My own student MJ Vakili has written some nice short papers on noise bias and PSF bias in weak-lensing surveys. We are trying to understand these biases to make stronger our arguments that probabilistic reasoning (read: Bayes) will solve all problems. What is hard to understand specifically is under what conditions the current plans (coming from the point-estimation proponents) to measure and then correct for biases will work and under what conditions they will fail. If we can understand that, we can make a very strong argument for probabilistic reasoning. Of course, all methods are destined to fail if they make bad assumptions, so the key thing for any weak lensing program is to test the assumptions as thoroughly as possible.
2014-02-05
weather = research
My trip to Penn State got cancelled for weather, which is bad, not least because Eric Ford (PSU) and I have lots to discuss about getting our exoplanet characterization and discovery software programs funded, and not least because there are many people there with whom I was looking forward to valuable conversations. That said, I just got two days added into my schedule in which I had cancelled all regular meetings. I spent my time today working on my Sloan Atlas of Galaxies project, making mock-ups of some of the plates to check that my sizing, spacing, borders, and so on all make sense.
2014-02-04
the Kepler PSF
Fired up by yesterday's discussion of Kepler photometry, Foreman-Mackey forced me to pair-code some PSF (pixel-convolved, of course) inference and photometry for the Kepler pixel-level data. The idea is to make a slightly more flexible model for the PSF than what the Kepler team has created, permit variation in stellar centroid (from exposure to exposure) and detector sensitivity (from pixel to pixel) and see if that—plus some super-fast optimization with ceres—can crush this.
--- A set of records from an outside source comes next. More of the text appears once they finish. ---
Simulation summary

formula	symmetry	system	theory	calculated band gap [eV]	experiment
cesium rubidium calcium antimonide (CsRbCa2Sb2)	P4mm, #99	using the CsRbCa2Bi2 cell parameters	r2SCAN	1.88	-
Sb3Al2AsN2P2	Cm, #8	using the In3Al2AsN2P2 cell parameters	AM05	0.00	-
L12 Ni3Mn	Pm-3m, #221	using the Ni3Pd cell parameters	r2SCAN	0.00	unstrained Ni3Mn (ordered fcc, Pm-3m): band gap = 0 eV (metallic, no gap)
potassium indium tungstate	P-3m1, #164	-	HSE06	6.28	-
K2AcSbSe4	P2/m, #10	-	DSH	2.17	-
Zr-Cu-Zn compound ZrCu2Zn	Fm-3m, #225	-	optB88-vdW	0.00	-
HgYOSe	C2, #5	-	r2SCAN0	3.00	-
Na5NCl2	R-3m, #166	-	HSE06	0.54	-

compound & system & functional & remark & isotropic hyperfine interaction with the indium-115 nucleus [MHz] & principal value of A(¹¹⁵In) with the smallest magnitude [MHz] & ¹¹⁵In HFCC (intermediate-magnitude principal component) [MHz] & principal value of A(¹¹⁵In) with the largest magnitude [MHz] \\
\hline
underdense amorphous InGaZnO4 of density 5.53 g/cm³ & In atom (neighbours O at 2.07, 2.12, 2.16, 2.51 and 2.55 Å; nearest metal In at 3.14 Å; 2.01 Å from the defect) with the most spin in its sphere at an O vacancy (charge +1; the missing O was bonded to 3 In; nearest metals In at 1.9 Å, In at 2.0 Å, In at 2.6 Å, Ga at 2.9 Å and In at 3.1 Å) & HSE06 on r2SCAN geometries & not checked against measurements; a learned potential made the glass; this method's Ga and In couplings were 30 to 70% too small in two measured radicals; the isotropic part lacks core polarization; this form is never the stable one in HSE06 & 2487 & 2414 & 2416 & 2632 \\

Calculated properties

1. orthorhombic Te(0 1 0) surface (P2_12_12_1), 4.2 Å film: PBEsol surface energy 0.14 J/m²
2. tetragonal calcium platinum nickel germanide (Ca2Pt4NiGe3) (P-4m2), neutral antisite Ge on the Pt sublattice (Ge_{Pt}) (site 3 of 3), 30-atom cell: r2SCAN+SOC density of states within about 0.4 eV of the Fermi level 0.558 states/eV per atom
3. orthorhombic Cu2 S3 Si1(1 0 0) surface (Cmc2_1), 10.8 Å film: HSE06 mean distance to the nearest neighbour 2.162 Å, distance between the film's outermost nuclei 9.140 Å, shortest distance between two atoms 2.075 Å
4. trigonal Mg2Y3Al intermetallic (P-3m1), Cd replacing Mg (Cd_{Mg}), 1 in 12: HSE06 substitution energy -0.54 eV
Calculated properties

Formula, Symmetry, Case, measured, Method, Theoretical band gap [eV]
Zn2Cd2MgPbSe6, "Cm, monoclinic", -, -, HISS, 2.50
Nb2Mg3O8, "C2/m, monoclinic", -1.5% [001] uniaxial strain, -, HISS, 6.95
CdBaOSe, "P63mc, hexagonal", +0.75% biaxial strain parallel to (0001), -, DD-PBE0, 2.89
B1 MgTe, -, "+1.5% biaxial strain parallel to (001), zero out-of-plane strain", unstrained MgTe (phase not stated): band gap 3.49 eV, r2SCANh, 1.29
K2H6GeO6, "R-3, rhombohedral", -, -, HSE06, 6.26
Cd2SnGeBr8, P-1, -, -, rVV10, 1.83
CsGeF3, P21/m, -, -, HISS, 5.33
Ge2TeSe6, "C2/m, monoclinic", -, -, OFR2, 0.00
In2B4N3P3, "C222, orthorhombic", -, -, PBEsol, 0.00
CsInSe, Cmcm, -, -, HISS, 0.29
Rh2LuCa, "P4/mmm, tetragonal", -, -, HSE03+SOC, 0.00
V2Ti2C3, "I4/mmm, tetragonal", -, -, r²SCAN, 0.00
BeS, "Fm-3m, cubic", -, BeS (F-43m): band gap 5.5 eV, HSE06, 1.74
LaAgInGa2, C2, -, -, mBEEF, 0.00
PtSe2, "R-3m, rhombohedral", -, "PtSe2 (1T, P-3m1): band gap 0.62 eV (film, bilayer, scanning tunneling spectroscopy)", LDA, 0.22
GaBP2, "P3m1, trigonal", +1% [1-100] uniaxial strain, -, HSE06, 1.04
Pb3SnS3Se, "R3m, rhombohedral", -, -, HSE06, 0.55
SnHf2O6, "P-31m, trigonal", -, -, DD-r2SCANH+SOC, 5.22
BaCa3S4, P4/mmm, at 2 GPa, -, DSH, 3.87
La2Y2PSbBi2, "P2/m, monoclinic", -2.4% biaxial strain parallel to (100), -, r2SCAN+SOC, 0.00
AlIn2P2Sb, "P3m1, trigonal", -, -, MS-B86bl, 0.00
Ga6ScHf2La3, "Cmmm, orthorhombic", -, -, HISS, 0.00
SnZn8Ge3O16, "Cm, monoclinic", -, -, PBEsol, 0.75
Pt3Al, Pm-3m, -1.2% biaxial strain in the (001) plane, -, HSE06, 0.00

DFT results

NbZr2C (space group Cmcm), +3% biaxial strain in the (010) plane | PBEsol | average volume per atom: 16.8 Å³ per atom
PdZr₂Sb₃ (space group No. 115), biaxially strained by +3% in the (001) plane | r²SCAN | DOS near E_F (about ±0.2 eV): 0.498 states/eV per atom | total energy per atom referenced to zero strain: 21.38 meV/atom | average in-plane normal stress (+ tensile, − compressive): 4.865 GPa
PtBaN (space group No. 131) | r2SCAN+SOC | DOS near E_F (about ±0.2 eV): 0.297 states/eV per atom
K₃BAs₂ (space group No. 15) | HISS | computed bandgap energy: 2.25 eV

With PBE, we obtain for ordered Ga0.5Al0.5P in P-4m2 (+0.5% biaxial strain parallel to (001)) an a-axis length of 3.916 Å, a unit cell dimension c of 10.94 Å, a density of 3.140 g/cm³, a nearest-neighbor distance averaged over all atoms of 2.386 Å, a minimum first-shell coordination distance d_min of Ga of 2.389 Å and a maximum distance from Ga to its first-shell neighbors of 2.392 Å.
Calculations on HfZrTa2O8 in Pm (-3% uniaxial strain along [100]) with r2SCAN yield an a-axis length of 5.232 Å, a unit-cell parameter b of 3.322 Å, a unit cell dimension c of 7.841 Å, a density of 9.605 g/cm³, a nearest-neighbor distance averaged over all atoms of 2.062 Å and a minimum first-shell coordination distance d_min of Hf of 2.048 Å.
Calculations on Ag2 Ta1 W1 in Imm2 (at 3 gigapascals) with PBEsol yield an a-axis length of 3.018 Å, a unit-cell parameter b of 4.839 Å, a unit cell dimension c of 9.125 Å, a density of 14.46 g/cm³ and a nearest-neighbor distance averaged over all atoms of 2.663 Å.
With PBE+U, we obtain for Cu7 Ni1 O8 in R-3m an a-axis length of 5.980 Å and a unit cell dimension c of 15.51 Å.
Calculations on Mg1 O6 Sn2 Zn1 in R3 (+1.5% biaxial strain parallel to (0001)) with PBEsol yield an a-axis length of 5.369 Å, a unit cell dimension c of 13.93 Å, a density of 6.064 g/cm³, a nearest-neighbor distance averaged over all atoms of 2.050 Å, a minimum first-shell coordination distance d_min of Sn of 2.045 Å and a maximum distance from Sn to its first-shell neighbors of 2.156 Å.
With PBEsol, we obtain for O8 Si1 Sn6 in P63mc (-2.4% biaxial strain parallel to (0001)) an a-axis length of 7.088 Å, a unit cell dimension c of 11.94 Å, a density of 5.553 g/cm³, a nearest-neighbor distance averaged over all atoms of 1.938 Å, a minimum first-shell coordination distance d_min of Sn of 2.068 Å and a maximum distance from Sn to its first-shell neighbors of 2.099 Å. Measurements on unstrained O8 Si1 Sn6 (P63mc) find a = 7.374, c = 11.96 Å (diffraction).
Calculations on tetragonal rutile SnO2 with PBE yield an a-axis length of 4.828 Å, a unit cell dimension c of 3.238 Å, a density of 6.632 g/cm³ and a nearest-neighbor distance averaged over all atoms of 2.089 Å. Experimentally, it has a = 4.72, c = 3.18 Å (powder, room-temperature XRD) and a density of 6950 kg/m³, or 6.95 g/cm³ (tetragonal, 293 K).
Calculations on Al12 Fe1 Ni1 in Amm2 with PBE yield an a-axis length of 8.771 Å, a unit-cell parameter b of 7.492 Å and a unit cell dimension c of 6.486 Å.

{"formula": "AlGaPAs", "sg": "#26", "xc": "B3LYP", "remark": "doubtful: it includes the strain energy of another functional's geometry", "E_mix (ref. Al2PAs and Ga2PAs, both Pmc21) [meV per atom]": 2.381}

Q: What does hybrid DFT (HSE06) give for Sn$_{2}$Se [P6$_{3}$/mmc, hexagonal] (remark: doubtful)?
A: The density of states N(E) averaged over approximately E$_{F}$ ± 0.2 eV is 0.414 states/eV per atom.

Task: estimate the DFT (r2SCAN) result for CrTiCN [R3m] (at 7.5 GPa).
Answer: density of states N(E) averaged over approximately E$_{F}$ ± 0.2 eV 0.375 states/eV per atom, average Fermi velocity 3.772 10⁵ m/s, spin polarisation in the vicinity of the Fermi level 51.10 % and maximum site-projected spin moment 2.277 μ_B

Task: estimate the DFT-PBEsol result for TaW5Mo2 [I4/mmm].
Answer: density of states N(E) averaged over approximately E$_{F}$ ± 0.2 eV 0.455 states/eV per atom

Task: estimate the DFT (r2SCAN) result for YAlSi$_{2}$ [P$\bar{3}$m1, trigonal] (remark: doubtful).
Answer: density of states N(E) averaged over approximately E$_{F}$ ± 0.2 eV 0.258 states/eV per atom

Q: What does hybrid DFT (HSE06) give for Ba$_{2}$Cd$_{2}$Au$_{4}$LiZn [C222, orthorhombic] (remark: doubtful)?
A: The density of states N(E) averaged over approximately E$_{F}$ ± 0.2 eV is 0.370 states/eV per atom.

Task: estimate the vdW-DF3-opt1 result for Ta$_{2}$Nb$_{2}$CN [P$\bar{3}$m1, trigonal].
Answer: density of states N(E) averaged over approximately E$_{F}$ ± 0.2 eV 0.381 states/eV per atom

Q: What does DFT-PBEsol give for MnCoZn$_{4}$ [P4/mmm, tetragonal]?
A: The density of states N(E) averaged over approximately E$_{F}$ ± 0.2 eV is 0.556 states/eV per atom, the spin polarisation in the vicinity of the Fermi level is -16.53 % and the maximum site-projected spin moment is 2.633 μ_B.

Task: estimate the r2SCAN+rVV10 result for Nb$_{2}$PdSi$_{2}$ [Immm, orthorhombic] (uniaxial strain ε = -0.75% along [100]).
Answer: density of states N(E) averaged over approximately E$_{F}$ ± 0.2 eV 0.307 states/eV per atom, E$_{strained}$ − E$_{unstrained}$ 0.655 meV per atom and uniaxial stress (+ tensile, − compressive) -1.781 GPa

Q: What does hybrid DFT (HSE06) give for InAl$_{5}$ [Pmmm, orthorhombic] (remark: doubtful)?
A: The density of states N(E) averaged over approximately E$_{F}$ ± 0.2 eV is 0.363 states/eV per atom.

Task: estimate the r2SCAN+SOC result for TaRuN$_{2}$ [Pmm2, orthorhombic].
Answer: density of states N(E) averaged over approximately E$_{F}$ ± 0.2 eV 0.327 states/eV per atom and average Fermi velocity 4.431 10⁵ m/s

In the lab, BaMnGe (P4/nmm) shows an ordered moment of 3.7 μB (powder, for Mn, neutron diffraction).
Q: What does r2SCAN+rVV10 give for BaMnGe [P4/nmm]?
A: The density of states N(E) averaged over approximately E$_{F}$ ± 0.2 eV is 0.560 states/eV per atom, the spin polarisation in the vicinity of the Fermi level is 2.62 % and the maximum site-projected spin moment is 4.128 μ_B.

Q: What does SG4 give for ordered In$_{0.5}$Al$_{0.5}$ [Pmmn, orthorhombic] (remark: doubtful)?
A: The density of states N(E) averaged over approximately E$_{F}$ ± 0.2 eV is 0.434 states/eV per atom and the average Fermi velocity is 9.592 10⁵ m/s.

Task: estimate the BEEF-vdW result for nickel monoaluminide (NiAl) [P6$_{3}$/mmc, hexagonal].
Answer: density of states N(E) averaged over approximately E$_{F}$ ± 0.2 eV 0.374 states/eV per atom and average Fermi velocity 7.097 10⁵ m/s

Q: What does DFT (LDA) give for NbIrCo$_{2}$ [P4/mmm, tetragonal] (+1.6% biaxial (110) strain at constant perpendicular cell length)?
A: The density of states N(E) averaged over approximately E$_{F}$ ± 0.2 eV is 0.881 states/eV per atom, the average Fermi velocity is 3.101 10⁵ m/s, the E$_{strained}$ − E$_{unstrained}$ is 13.48 meV per atom and the mean in-plane stress σ$_{∥}$ (positive = tensile) is 10.50 GPa.

Q: What does r2SCAN+SOC give for Au$_{3}$In [Pm$\bar{3}$m, cubic]?
A: The density of states N(E) averaged over approximately E$_{F}$ ± 0.2 eV is 0.305 states/eV per atom and the average Fermi velocity is 11.99 10⁵ m/s.

Q: What does r2SCAN-L give for CoSi [Pnma]?
A: The density of states N(E) averaged over approximately E$_{F}$ ± 0.2 eV is 0.532 states/eV per atom.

Yes, yet another distraction from the distractions that are distracting us from the research that is stopping us from writing papers. Also, yet another project that is turning into The Tractor. Soon all my projects will be clean-rooms of that one project.
2014-02-03
better photometry for Kepler
Because Hou has finished and submitted his paper on the (apparently aptly named) FML, today's MCMC meeting devolved into a discussion of how Kepler does its simple aperture photometry (or SAP, if you like the acronym circus). By the end of the meeting, we had formulated a question in fundamental astronomy which I am not sure has been answered in the literature: If you know your point-spread function (PSF or pixel-response function or PRF or pixel-convolved point-spread function or PCPSF) perfectly but you have a pointing jitter, such that each exposure is not at precisely the same pointing, with what method or weights should you "co-add" your pixel values to get the most consistent possible photometry from exposure to exposure? The rules are that you aren't permitted to re-centroid the star in every frame; you have to do the same operation on every frame. There are only five people on this Earth who have ever wanted to know the answer to this question, but it now turns out that I am one of them.
In FML news, we asked Hou to see if we can compute the FML for exoplanet models in the Kepler data, even for target stars that don't have any high-significance planet transits. That, we anticipate, will be a very hard problem to solve.